[PATCH xf86-video-glint] No need for byteswapping in YV12 decoding on BE machines

Sat Dec 11 13:52:25 PST 2010

> From: Alan Hourihane <alanh at fairlite.co.uk>
> Date: Thu, 09 Dec 2010 13:00:54 +0000
> 
> On Thu, 2010-12-09 at 13:41 +0100, Mark Kettenis wrote:
> > > Might want to check the hardware manuals on this, but there might be a
> > > byteswap bit someplace that does it in hardware. The PGX32 may do this
> > > at BIOS init time, whereas a PC version may not. There is a bit for this
> > > on the PM3, so there maybe something on PM2.
> > 
> > Well, obviously the PGX32 doesn't have a BIOS, but the Open Firmware
> > Forth code on the card might indeed do something like that.  The
> > OpenBSD kernel driver for this card also twiddles some of the
> > endianness bits for the framebuffer windows to get things into the
> > state expected by the glint driver.  The Linux framebuffer driver does
> > something similar, and I'm pretty sure NetBSD has something like that
> > as well.
> > 
> > I don't have access to hardware documentation.  Documentation was only
> > ever available under NDA isn't it?  Do you expect there is a seperate
> > bit to set the ednianness used by the YUV transformation hardware?
> 
> Possibly. I can't remember. But it's worth checking because the code
> wouldn't have been added without good reason in the first place.

Did some further digging, and I think I've figured out what's going on
here.

The way the code works is that the YV12 data is uploaded to the
texture buffer which is then translated to RGB and copied to the
framebuffer by the hardware.  Uploading the YV12 data to the texture
buffer is done through the same aperture that maps the framebuffer.
Therefore writes to the texture buffer undergo the same byte twisting
as writes to the framebuffer.  This has some interesting consequences.
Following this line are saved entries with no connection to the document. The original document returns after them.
At the CCSD(T)//PBE0-D3(BJ) level, the gas-phase reaction Al(C2H5)2(dmap) → Al(CH3N(CH2)CH2CH(CH3)O)(C2H5) + C2H6 (dmap: 1-dimethylamino-2-propoxide) (remark: not checked against measurements) shows a molar reaction enthalpy at 298 K of 96.1 kJ mol⁻¹.

At the PW6B95-D3(BJ)//ωB97X-D3(BJ) level, the gas-phase reaction HfCp2Cl2 + SiH3OH → Hf(OSiH3)CpCl2 + CpH (second reactant: a molecular model of a lone silanol, in its smallest model; surface modeled: silica) (remark: not checked against measurements) shows a ΔH of reaction at 298 K of -4.7 kJ mol⁻¹.

At the PBE0-D3(BJ)//ωB97X-D3(BJ) level, the metathesis reaction NbBr₅ + Zn(C₂H₅)₂ → Nb(C₂H₅)Br₄ + Zn(C₂H₅)Br in the gas phase (remark: not checked against measurements) shows a ΔH of reaction at 298 K of -67.2 kJ mol⁻¹.

According to ωB97M(2)//PBE0-D3(BJ), the gas-phase reaction SiH2Cl2 → SiH2Cl + Cl (remark: not checked against measurements) has a molar reaction enthalpy at 298 K of 463.3 kJ mol⁻¹.

According to r2SCAN-D4//ωB97X-D3(BJ), Ru(CO)₄ + HCl → RuHCl(CO)₄ (gas phase, oxidative addition) (remark: the same calculation in ωB97M-V missed its lab check on transition metals' reaction enthalpies) has a ΔH of reaction at 298 K of -128.1 kJ mol⁻¹.

At the CCSD(T)//ωB97X-D3(BJ) level, the gas-phase reaction of TaCl₅ with HN(CH₃)₂ to form Ta(N(CH₃)₂)Cl₄ by proton transfer and HCl elimination (remark: the same calculation in ωB97M-V missed its lab check on transition metals' reaction enthalpies) shows a ΔH of reaction at 298 K of -6.4 kJ mol⁻¹.

At the PW6B95-D3(BJ)//ωB97X-D3(BJ) level, the reaction of Ni(CH₂CHCH₂)₂ with Si₂H₆ to form Ni(CH₂CHCH₂)(SiH₃) and SiH₃CH₂CHCH₂ in the gas phase (remark: not checked against measurements) shows a ΔH of reaction at 298 K of 102.7 kJ mol⁻¹.

According to rev-vdW-DF2//PBE0-D3(BJ), the gas-phase reaction cyclo[C(CH2CH3)(SiH3)CHCHCHCH] → cyclo[C(SiH3)CHCHCHCH] + C2H5 has a molar reaction enthalpy at 298 K of 289.5 kJ mol⁻¹.

According to ωB97M-V//PBE0-D3(BJ), the gas-phase reaction MoOBr → MoO + Br (remark: not checked against measurements) has a molar reaction enthalpy at 298 K of 395.4 kJ mol⁻¹.

At the PW6B95-D3(BJ)//ωB97X-D3(BJ) level, the gas-phase addition of NH₃ to iridium mono(acetylacetonate) affording IrH(acac)(NH₂) (acac: acetylacetonate) (remark: the same calculation in ωB97M-V missed its lab check on transition metals' reaction enthalpies) shows a ΔH of reaction at 298 K of -199.3 kJ mol⁻¹.

At the optB88-vdW//PBE0-D3(BJ) level, the gas-phase reaction IrH(PF3)4 → Ir(PF3)4 + H (remark: not checked against measurements) shows a molar reaction enthalpy at 298 K of 331.5 kJ mol⁻¹.

According to PBE0-D3(BJ)//ωB97X-D3(BJ), the gas-phase abstraction Rh(cod)Cp + H → Rh(cyclo[CH2CH2CHCHCH2CHCHCH])Cp + H2 (cod: 1,5-cyclooctadiene) (remark: the same calculation in ωB97M-V missed its lab check on transition metals' reaction enthalpies) has a ΔH of reaction at 298 K of -57.6 kJ mol⁻¹.

According to PW6B95-D3(BJ)//ωB97X-D3(BJ), the gas-phase reaction SiCl₄ + CH₃OH → SiCl₃OCH₃ + HCl has a ΔH of reaction at 298 K of -27.7 kJ mol⁻¹.

At the ωB97M-V//PBE0-D3(BJ) level, the gas-phase reaction Al(C2H5)2I → Al(C2H5)(CH2)I + CH3 (remark: not checked against measurements) shows a molar reaction enthalpy at 298 K of 348.0 kJ mol⁻¹.

According to PBE0-D3(BJ)//ωB97X-D3(BJ) (ωB97X-V for some structures), the gas-phase reaction MoOF4 + cyclo[NHSiH2NHSiH2] → Mo(cyclo[NSiH2NHSiH2])(OH)F4 (second reactant: a molecular model of a silazane ring of two Si; surface modeled: silicon nitride) (remark: not checked against measurements; a structure keeps a stray imaginary mode) has a ΔH of reaction at 298 K of 28.4 kJ mol⁻¹.

According to PBE0-D3(BJ), the gas-phase reaction Ir(allyl)(chd) + NH3 → Ir(NH2)(chd) + propene (chd: 1,3-cyclohexadiene) (remark: not checked against measurements) has an enthalpy change of the reaction at 298 K of 48.2 kJ mol⁻¹ and an entropy of reaction at 298 K and 1 bar of 34 J/(mol K).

My PGX32 is a Permedia 2v and, by default, runs in 32bpp mode.  So
pixels are 32 bits wide and therefore the glint driver configures the
aperture to do byte swapping, such that they end up as little-endian
RGBA values in the framebuffer.  Since the YV12 is handled as 32-bit
wide units as well, they undergo the proper big-endian to
little-endian transformation as well, and there is no need for
CopyYV12() to do anything special.  That means CopyYV12LE() is doing
the right thing.

However, if I tell X to run in 16bpp mode, the situation changes.
Pixels are 16 bits wide and therefore the glint driver configures the
aperture to do half-word swapping.  But since the YV12 data is handled
as 32-bit wide units, it now ends up being mangled when written to the
texture buffer.  Unsurprisingly this results in weird looking video as
well.  Note that the CopyYV12BE() code doesn't fix this.
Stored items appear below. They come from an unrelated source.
DFT results

| compound | space group | case | method | result | lab value |
|---|---|---|---|---|---|
| MgBeZnSe3 | P3m1 | - | DFT (PBEsol) | lowest zone-center optical phonon frequency (negative if imaginary) 44.34 cm^-1; average high-frequency dielectric constant 6.035; isotropically averaged refractive index n(λ → ∞) 2.457; linear birefringence (e-ray index minus o-ray index) -0.017 | - |
| LiAu2Sn | Fm-3m | - | HISS+SOC | electronic density of states near the Fermi level (within about 0.2 eV) 0.202 states/eV per atom | - |
| CdAlNO | Pmc21 | - | DFT (PBEsol) | transverse elastic wave velocity in the polycrystal 3.066 km s⁻¹; Debye temperature from elastic wave velocities 439.4 K | - |
| ZrTi2Ni3Si3 | P3m1 | +3% biaxial strain in the (0001) plane | DFT-LDA | average volume per atom 14.9 Å³ per atom | - |
| ottemannite (Sn2S3) | Pnma | +1% uniaxial strain along [010] | PBEsol0 | lowest zone-center optical phonon frequency (negative if imaginary) 31.25 cm^-1 | - |
| Sr3Ca3Co2CuAl3 | Cm | - | HSE12 | computed band gap 0.00 eV | - |
| 1T-palladium diselenide | P-3m1 | under an applied pressure of 1 GPa | r²SCAN+rVV10 | average volume per atom 19.5 Å³ per atom | PdSe2 (Pbca) at ambient pressure: volume 21.20 Å³/atom (diffraction) |
| Sr2BiSbO6 | R-3 | - | HSE06+BSE | refractive index n at 589 nm with electron-hole interaction 2.334 | - |
| CsNa2BiBr6 | R3 | - | DFT (PBEsol) | Debye temperature from elastic wave velocities 108.4 K | - |
| Hf4ZnN2S | P-6m2 | - | DFT (r2SCAN) | heat of formation -1.36 eV per atom | - |
| SrPbSO6 | P312 | - | PET-MAD-S 1.6 (machine-learned potential) | single-crystal elastic constant C44 44.75 GPa; Hill-averaged Poisson ratio 0.300; polycrystalline longitudinal elastic wave velocity vl 5.386 km s⁻¹; transverse elastic wave velocity in the polycrystal 2.878 km s⁻¹; Debye temperature from elastic wave velocities 402.8 K | - |
| LaYV2O8 | I-4m2 | - | TM | CBM effective mass 1.19 m_e | - |
| V4NiPd | Cmmm | +3% biaxial strain in the (001) plane, other dimensions held | DFT (r2SCAN) | computed band gap 0.00 eV | - |
| Li2Ga2SeTe3 | C2 | - | hybrid DFT (HSE06) | heat of formation -0.82 eV per atom | - |
| ZrNb5N6 | R32 | - | DFT (r2SCAN) | electrical resistivity at 300 K 29.2 μΩ-cm | - |
| TiIn6 | Fm-3m | - | WC | electronic density of states near the Fermi level (within about 0.2 eV) 0.624 states/eV per atom | - |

Running X in 8bpp mode is also still possible.  In that case, the
aperture is configured not to do any byte swapping.  In this case the
CopyYV12BE() code would do the right thing.  But to be honest, given
the limited color space that 8bpp mode provides, it is hard to tell if
it does.

So I guess some sort of byteswapping version of CopyYV12() will be
necessary to fix the 16bpp.  Alternatively we could use the second
aperture and set it up to always do byteswapping and use that to
upload the YV12 data to the texture buffer.
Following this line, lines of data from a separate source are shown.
HSE06 run on LiNbRhIn (#216) finished: cell length a = 6.284 angstrom, mass density = 8.500 g/cc, average nearest-neighbour interatomic distance = 2.721 angstrom, mean bond length at the Li site for 8-fold coordination = 2.721 angstrom
r²SCAN+rVV10 run on Zr6FeSn2 (#189) finished: density of states N(E) averaged over approximately EF ± 0.4 eV = 0.958 states/eV per atom
PBEsol run on ThCr2Si2-type HoFe2Si2 (I4/mmm) (remark: doubtful) finished: c = 9.431 angstrom [measured: a = 3.901, c = 9.921 Å (ThCr2Si2 type)]
r²SCAN+D3(BJ)-ATM run on BaSr2Pd2 (Cmc21) finished: density of states N(E) averaged over approximately EF ± 0.2 eV = 0.443 states/eV per atom
HSE06 run on K3YCl6 (R-3), Se substituting for Cl, 1 in 24 finished: cell length a = 7.878 angstrom, c = 18.90 angstrom, mean dopant–nearest-neighbour distance = 2.834 angstrom, relative variation of the volume per atom = 1.047 %
PBEsol run on ZrTiPdIn (P4mm) finished: atomic volume = 18.1 A^3/atom
PBEsol run on Ta6Al7 (R-3m), (10-11) surface, 8.7 Å film finished: density of states N(E) averaged over approximately EF ± 0.2 eV = 0.630 states/eV per atom
r2SCAN run on KGeH3 (P21/m) finished: atomic volume = 16.8 A^3/atom
PBEsol run on FeRh6Pt (P4/mmm) finished: cell length a = 5.346 angstrom, c = 3.772 angstrom
PBEsol run on Zr3IrRhAuZn3 (#143) finished: density of states N(E) averaged over approximately EF ± 0.4 eV = 0.600 states/eV per atom
PET-OMat-S (machine-learned potential) run on BiAsS3 (Pnma) finished: atomic volume = 25.3 A^3/atom
LDA run on ScTiNi (#189) finished: calculated VBM–CBM gap = 0.00 eV
r2SCAN run on Pb3SnSe3Te (#99), (110) slab, film 12.6 angstroms in thickness finished: CBM depth below vacuum = 3.38 eV
WC run on MgScRh4 (#216), H(i) (q = 0) center, 24-atom supercell finished: density of states N(E) averaged over approximately EF ± 0.4 eV = 0.757 states/eV per atom
r2SCAN run on CaAuP (#194), Sb(P) center, 1 out of 8 finished: energy of substitution = 0.57 eV
LDA run on CsVS3, (100) slab, thickness: approx. 10 Å, indexing: ordered cell (remark: doubtful) finished: CBM depth below vacuum = 4.40 eV
PBEsol run on Cu2CdIn2Se5 (#8) (remark: without LO-TO splitting) finished: maximum zone-center phonon frequency (no LO-TO splitting) = 222 cm-1
PBEsol run on ordered AlAs0.375Sb0.625 (#6), As(Sb) (q = 0) center (site 1 of 4), 64-atom supercell, referenced to the pure elements finished: E_f = -0.61 eV
PBEsol run on ZrNiAuAl (#164), (10-10) slab, film 14.7 angstroms in thickness finished: E_vac − EF = 3.93 eV
sX-LDA run on CuSnBiTe3 (#11) finished: calculated VBM–CBM gap = 0.00 eV
r²SCAN-L run on ordered Hf0.6Zr0.4N (#8), V(Hf) (q = 0) center (site 2 of 3), 30-atom supercell finished: density of states N(E) averaged over approximately EF ± 0.4 eV = 0.305 states/eV per atom
PBEsol run on VTaO4 (I41md) finished: density of states N(E) averaged over approximately EF ± 0.4 eV = 0.355 states/eV per atom, spin polarisation near the Fermi level = 94.03 %, largest atomic spin magnetic moment = 1.496 μB
HSE06 run on Nb8Au (#139), (100) slab, film 19.3 angstroms in thickness finished: calculated VBM–CBM gap = 0.00 eV
r²SCAN+rVV10 run on HfV8W3 (#156), Vac(W) (q = 0) center (next to 3 Hf, 12 V and 1 W), 36-atom supercell finished: density of states N(E) averaged over approximately EF ± 0.4 eV = 0.904 states/eV per atom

The strange thing is that for the Permedia 2 (as opposed to the
Permedia 2v), the code always clears the the byte swap bits in the
aperture control registers.  So tit would seem that CopyYV12BE() would
always do the right thing here.  However, without byte swapping
"normal" framebuffer drawing operations in 16bpp and 32bpp mode will
be simply broken.  So I'm fairly certain that Permedia 2 support on
big-endian machines is simply broken.